● Provided passage:
§

مرکز منطقه ای اطلاع رساني علوم و فناوري - Actor Double Critic Architecture for Dialogue System

Abstract :

Background and Objectives: Most of the recent dialogue policy learning ‎methods are based on reinforcement learning (RL). However, the basic RL ‎algorithms like deep Q-network, have drawbacks in environments with ‎large state and action spaces such as dialogue systems. Most of the ‎policy-based methods are slow, cause of the estimating of the action value ‎using the computation of the sum of the discounted rewards for each ‎action. In value-based RL methods, function approximation errors lead to ‎overestimation in value estimation and finally suboptimal policies. There ‎are works that try to resolve the mentioned problems using combining RL ‎methods, but most of them were applied in the game environments, or ‎they just focused on combining DQN variants. This paper for the first time ‎presents a new method that combines actor-critic and double DQN named ‎Double Actor-Critic (DAC), in the dialogue system, which significantly ‎improves the stability, speed, and performance of dialogue policy learning. ‎Methods: In the actor critic to overcome the slow learning of normal DQN, ‎the critic unit approximates the value function and evaluates the quality ‎of the policy used by the actor, which means that the actor can learn the ‎policy faster. Moreover, to overcome the overestimation issue of DQN, ‎double DQN is employed. Finally, to have a smoother update, a heuristic ‎loss is introduced that chooses the minimum loss of actor-critic and ‎double DQN. ‎Results: Experiments in a movie ticket booking task show that the ‎proposed method has more stable learning without drop after ‎overestimation and can reach the threshold of learning in fewer episodes ‎of learning. ‎Conclusion: Unlike previous works that mostly focused on just proposing ‎a combination of DQN variants, this study combines DQN variants with ‎actor-critic to benefit from both policy-based and value-based RL methods ‎and overcome two main issues of both of them, slow learning and ‎overestimation. Experimental results show that the proposed method can ‎make a more accurate conversation with a user as a dialogue policy ‎learner.‎

§

● What is expected: According to the abstract on dialogue policy learning, in what task were the experiments carried out?

● Supplied records:
§

O 5.191 5.109 3.873
La 7.72 5.367 3.862
O 1.685 11.918 4.134
O 4.4 11.663 4.172
O 3.675 7.118 4.274
La 4.698 9.284 4.266
O 7.042 0.415 4.468
La 9.303 1.819 4.586
O 8.976 8.905 4.644
O 6.613 7.556 4.687
O 2.119 9.151 4.812
Si 10.814 5.542 4.863
O 4.898 2.9 5.194
O 2.774 1.476 5.273
O 9.481 4.683 5.342
O 0.455 4.752 5.306
Si 5.037 4.509 5.412
O 10.761 7.087 5.593
La 1.988 6.791 5.847
Si 6.649 0.462 6.035
Si 9.672 8.254 5.964
O 6.521 4.706 6.073
H 6.092 7.124 6.138
Si 4.045 1.941 6.174
O 3.747 5.001 6.245
La 1.142 10.652 6.302
O 5.121 0.769 6.511
O 10.924 12.308 6.51
O 4.861 9.533 6.628
O 7.868 1.333 6.673
O 10.355 9.404 6.845
O 7.043 11.063 6.843
O 10.56 2.738 6.863
O 8.54 7.481 6.853
O 5.552 7.08 6.973
H 5.08 7.947 6.981
La 1.139 3.416 7.179
O 1.185 8.404 7.363
Si 11.022 1.327 7.519
O 3.403 2.429 7.559
La 8.425 3.934 7.622
O 0.803 1.095 7.673
Si 5.895 10.142 7.68
La 9.233 11.277 7.919
O 1.248 5.592 7.99
O 2.487 10.879 8.076
O 10.349 5.267 8.332
Si 7.871 7.643 8.353
O 6.953 9.035 8.355
La 5.125 5.29 8.61
O 3.337 6.934 8.642
La 11.252 7.523 8.633
O 10.192 0.856 8.823
O 6.427 3.232 8.922
O 7.356 6.199 8.854
O 5.297 10.883 8.985
La 3.079 0.508 9.105
Si 2.239 5.893 9.282
La 2.341 9.04 9.341
O 9.057 8.044 9.388
O 7.219 0.703 9.601
O 2.961 4.53 9.748
O 11.919 3.688 9.771
Si 10.493 4.556 9.79
O 9.281 3.508 9.882
O 11.676 9.537 9.923
Si 6.372 2.034 10.01
O 9.256 10.756 10.135
O 1.323 6.753 10.325
O 4.872 1.686 10.534
O 1.922 1.729 10.776
La 6.915 10.573 10.841
O 10.582 5.719 10.932
O 5.015 6.089 10.852
Si 10.533 10.068 10.927
La 9.273 1.174 10.997
Si 0.642 2.67 11.075
O 2.636 10.869 11.158
Se 7.804 -3.125 6.268
Se 7.772 1.027 6.255
Se 7.807 5.174 6.268
S 4.87 -1.075 6.9
S 12.628 -0.917 6.889
S 12.63 2.965 6.889
S 4.869 3.123 6.9
Pr 9.629 -0.998 7.319
Pr 9.63 3.049 7.32
Pr 9.751 -5.018 7.413
Pr 2.036 -1.145 7.414
Pr 5.86 -3.113 8.707
Pr 5.837 1.025 8.7
Pr 5.86 5.161 8.705
Pr 13.375 1.025 8.851
S 2.936 -3.118 9.108
S 10.652 -3.046 9.108
S 2.897 1.025 9.053
S 10.543 1.025 9.173
Se 7.69 -5.21 9.701
Se 7.691 7.259 9.701
Se 7.664 -1.041 9.769
Se 7.664 3.091 9.77
Pr 10.494 -5.136 11.347
Pr 2.78 -1.027 11.346
Pr 10.463 -1.025 11.361
Pr 10.462 3.075 11.361
S 5.008 -3.101 11.5
S 4.984 1.028 11.483
S 5.009 5.153 11.499
S 12.686 1.026 11.578
S 8.845 -3.095 12.524
S 1.135 1.024 12.512
S 8.845 5.147 12.524
S 8.836 1.024 12.55
Pr 6.607 -1.029 12.734
Pr 6.608 3.085 12.734
Pr 6.625 -5.124 12.754
Pr 14.339 -1.035 12.755
Se 3.804 -1.045 14.267
Se 11.521 -1.019 14.297
Se 3.804 3.1 14.267
Se 11.52 3.073 14.296
S 6.755 -7.185 14.937
S 6.738 -3.083 14.935
S 6.734 1.027 14.927
S 6.739 5.137 14.936
Pr 9.658 -3.063 15.327
Pr 1.967 1.027 15.283
Pr 9.639 1.027 15.349
Pr 9.659 5.117 15.328

One Pr vacancy (Pr31S32Se16, charge -3), relaxed in r2SCAN:
79
Lattice="7.7161 -8.2122 0 7.7161 8.2122 0 0 0 16.0373" pbc="T T T"
Pr 5.808 -5.115 0.736
Pr 5.769 -1.017 0.711
Pr 13.524 -1.042 0.736
Pr 5.77 3.074 0.71
S 8.666 -5.012 1.023
S 8.663 7.068 1.024
S 8.687 -1.007 1.095
S 8.689 3.063 1.094
Se 3.906 -3.069 1.698
Se 11.623 -3.088 1.695
Se 3.968 1.028 1.717
Se 11.664 1.029 1.74
Pr 8.805 -3.191 3.297
Pr 8.816 1.027 3.329
Pr 8.806 5.247 3.298
S 6.515 -5.007 3.497
S 14.23 -1.148 3.497
S 6.567 -0.993 3.51
S 6.567 3.05 3.509
S 10.431 -1.022 4.507
S 10.429 3.08 4.506
S 10.465 -5.036 4.555
S 2.749 -1.119 4.555
Pr 4.816 1.03 4.648
Pr 12.828 1.029 4.636
Pr 4.915 -3.045 4.713
Pr 4.915 5.102 4.712
Se 7.765 -3.064 6.301
Se 7.777 1.029 6.278
Se 7.764 5.122 6.301
Se 7.746 -7.185 6.36
S 4.825 -5.122 6.918
S 12.543 -1.034 6.919
S 4.835 -0.994 6.952
S 4.833 3.049 6.952
Pr 9.615 -5.144 7.285
Pr 1.9 -1.012 7.285
Pr 9.642 -1.019 7.29
Pr 9.642 3.076 7.291
Pr 5.803 -3.073 8.702
Pr 5.8 1.028 8.711
Pr 13.552 1.031 8.695
Pr 5.804 5.126 8.703
S 2.89 -3.074 9.12
S 10.606 -3.08 9.119
S 2.884 1.028 9.148
S 10.619 1.029 9.119
Se 7.658 -5.115 9.812
Se 7.669 -1.025 9.781
Se 7.672 3.079 9.783
Se 7.656 7.176 9.808
Pr 10.47 -5.141 11.334
Pr 2.752 -1.017 11.334
Pr 10.487 -1.024 11.312
Pr 10.492 3.079 11.312
S 4.995 -3.07 11.508
S 4.997 1.027 11.514
S 12.725 1.027 11.513
S 4.993 5.131 11.508
S 8.857 -3.069 12.521
S 8.87 1.031 12.536
S 8.858 5.12 12.522
S 1.14 1.029 12.592
Pr 6.615 -1.021 12.737
Pr 6.611 3.08 12.736
Pr 6.622 -5.132 12.753
Pr 14.342 -1.023 12.752
Se 3.786 -0.999 14.273
Se 11.537 -1.012 14.259
Se 3.782 3.055 14.276
Se 11.533 3.069 14.261
S 6.729 -3.047 14.885
S 6.765 1.028 14.905
S 6.729 5.103 14.885
S 14.457 1.028 14.95
Pr 9.649 -3.066 15.324
Pr 9.676 1.026 15.348
Pr 9.649 5.128 15.325
Pr 1.906 1.026 15.511

One interstitial S atom (Pr32S33Se16, charge -2), relaxed in r2SCAN:
81
Lattice="7.7161 -8.2122 0 7.7161 8.2122 0 0 0 16.0373" pbc="T T T"
Pr 5.744 -5.155 0.701
Pr 5.743 -1.003 0.7
Pr 13.455 -1.021 0.716
Pr 5.742 3.076 0.715
S 1.027 -0.943 1.046
S 8.744 2.999 1.045
S 8.622 -5.149 1.077
S 8.621 -1.008 1.077
Se 3.938 -3.079 1.744
Se 11.356 -3.081 1.697
Se 3.882 1.013 1.735
Se 11.596 1.043 1.735
S 6.625 5.135 2.178
Pr 8.773 -3.08 3.295
Pr 8.804 0.972 3.282
Pr 1.087 1.08 3.283
Pr 9.006 5.132 3.308
S 6.567 -5.063 3.52
S 6.566 -1.093 3.519
S 14.299 -0.563 3.547
S 6.585 2.619 3.547
Pr 5.064 5.135 4.436
S 10.452 -5.1 4.525
S 10.452 -1.059 4.527
S 2.729 -0.989 4.552
S 10.446 3.041 4.554
Pr 4.968 -3.078 4.755
Pr 4.905 0.961 4.78
Pr 12.622 1.095 4.782
Se 7.783 5.133 6.196
Se 7.809 -7.135 6.346
Se 7.773 -3.08 6.306
Se 7.809 0.979 6.345
S 12.57 -1.008 6.91
S 4.855 3.063 6.909
S 4.824 -5.103 6.972
S 4.824 -1.054 6.971
Pr 9.67 -5.111 7.311
Pr 1.898 -1.023 7.333
Pr 9.669 -1.048 7.312
Pr 9.614 3.078 7.334
Pr 5.794 5.133 8.647
Pr 5.828 1.032 8.721
Pr 13.544 1.023 8.722
Pr 5.828 -3.079 8.75
S 2.896 -3.077 9.136
S 10.618 -3.079 9.127
S 2.908 1.03 9.127
S 10.624 1.025 9.127
Se 7.68 -5.134 9.797
Se 7.679 -1.024 9.797
Se 7.666 3.103 9.768
Se 7.666 7.165 9.767
Pr 10.487 -5.133 11.325
Pr 2.774 -1.029 11.323
Pr 10.486 -1.027 11.325
Pr 10.49 3.082 11.323
S 5.004 -3.078 11.523
S 5.005 1.032 11.515
S 12.72 1.025 11.516
S 5.01 5.133 11.47
S 8.838 -3.079 12.519
S 1.146 1.016 12.517
S 8.862 1.038 12.516
S 8.876 5.133 12.526
Pr 6.622 -5.139 12.741
Pr 6.622 -1.017 12.741
Pr 14.342 -1.038 12.733
Pr 6.626 3.094 12.734
Se 11.511 -1.048 14.25
Se 3.798 -1.041 14.264
Se 3.792 3.104 14.251
Se 11.512 3.098 14.265
S 6.725 5.135 14.835
S 6.743 -7.173 14.9
S 6.718 -3.079 14.924
S 6.744 1.015 14.898
Pr 9.615 -3.077 15.332
Pr 1.949 1.033 15.326
Pr 9.665 1.021 15.326
Pr 9.608 5.136 15.366

One interstitial S atom (Pr32S33Se16, charge -1, atomic moments summing to 0.7 μB), relaxed in r2SCAN:
81
Lattice="7.7161 -8.2122 0 7.7161 8.2122 0 0 0 16.0373" pbc="T T T"
Pr 5.754 -5.158 0.688
Pr 13.447 -1.058 0.691
Pr 5.754 -1.005 0.686
Pr 5.729 3.103 0.682
S 8.628 -5.156 1.071
S 1.007 -0.988 1.062
S 8.628 -1.005 1.068
S 8.724 3.034 1.06
Se 3.963 -3.08 1.747
Se 11.373 -3.081 1.694
Se 3.895 1.026 1.729
Se 11.61 1.026 1.728
S 6.606 5.113 2.437
Pr 8.775 -3.08 3.273
Pr 8.828 0.977 3.265
Pr 1.105 1.075 3.27
Pr 9.092 5.135 3.343
S 6.578 -5.089 3.508
S 6.577 -1.062 3.505
S 14.309 -0.655 3.506
S 6.602 2.72 3.511
S 10.442 -5.102 4.525
S 10.442 -1.056 4.526
S 2.763 -0.966 4.553
S 10.479 3.025 4.552
Pr 4.975 5.141 4.616
Pr 5.01 -3.076 4.757
Pr 4.921 0.976 4.754
Pr 12.639 1.086 4.757
Se 7.792 5.136 6.203
Se 7.788 -7.159 6.299
Se 7.772 -3.078 6.287
Se 7.787 1.008 6.296
S 12.557 -1.019 6.905
S 4.844 3.079 6.906
S 4.833 -5.108 6.961
S 4.831 -1.045 6.957
Pr 9.646 -5.122 7.313
Pr 1.903 -1.022 7.334
Pr 9.645 -1.032 7.313
Pr 9.62 3.081 7.334
Pr 5.823 -3.075 8.749
Pr 5.819 1.031 8.717
Pr 13.536 1.021 8.718
Pr 5.803 5.138 8.679
S 2.893 -3.076 9.132
S 10.614 -3.077 9.115
S 2.901 1.033 9.12
S 10.617 1.028 9.119
Se 7.672 -5.138 9.781
Se 7.677 -1.017 9.783
Se 7.664 3.096 9.763
Se 7.67 7.174 9.769
Pr 10.476 -5.131 11.318
Pr 2.771 -1.028 11.325
Pr 10.483 -1.028 11.316
Pr 10.479 3.082 11.324
S 4.999 -3.082 11.521
S 4.997 1.033 11.511
S 12.712 1.03 11.511
S 5.001 5.13 11.482
S 8.833 -3.074 12.509
S 1.138 1.018 12.522
S 8.855 1.029 12.521
S 8.863 5.137 12.532
Pr 6.622 -5.138 12.734
Pr 6.614 -1.019 12.732
Pr 14.331 -1.032 12.728
Pr 6.623 3.088 12.726
Se 3.8 -1.033 14.268
Se 11.503 -1.044 14.253
Se 3.79 3.093 14.251
Se 11.521 3.086 14.264
S 6.721 -3.081 14.918
S 6.736 1.036 14.906
S 14.451 1.01 14.91
S 6.727 5.131 14.868
Pr 9.616 -3.082 15.321
Pr 1.94 1.023 15.326
Pr 9.66 1.03 15.324
Pr 9.632 5.13 15.353

One interstitial Se atom (Pr32S32Se17, charge -2), loosely relaxed in r2SCAN:
81
Lattice="7.7161 -8.2122 0 7.7161 8.2122 0 0 0 16.0373" pbc="T T T"
Pr 5.748 -5.152 0.695
Pr 5.748 -1.005 0.696
Pr 13.424 -0.984 0.679
Pr 5.712 3.042 0.683
S 1.025 -0.928 1.033
S 8.74 2.986 1.034
S 8.623 -5.147 1.07
S 8.622 -1.008 1.07
Se 11.353 -3.08 1.692
Se 3.873 0.997 1.731
Se 11.587 1.061 1.73
Se 3.952 -3.079 1.75
Se 6.656 5.14 2.198
Pr 8.778 -3.079 3.287
Pr 8.797 0.967 3.274
Pr 1.077 1.085 3.272
Pr 9.107 5.132 3.347
S 6.573 -5.053 3.517
S 6.573 -1.102 3.518
S 14.278 -0.509 3.51
S 6.564 2.569 3.512
S 10.449 -5.102 4.531
S 10.451 -1.059 4.534
Pr 5.019 5.132 4.498
S 2.743 -0.969 4.57
S 10.459 3.024 4.57
Pr 5.004 -3.079 4.779
Pr 4.907 0.957 4.795
Pr 12.622 1.095 4.798
Se 7.793 5.133 6.186
Se 7.808 -7.144 6.349
Se 7.778 -3.079 6.312
Se 7.808 0.982 6.347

§

● Answer section: A movie ticket booking task.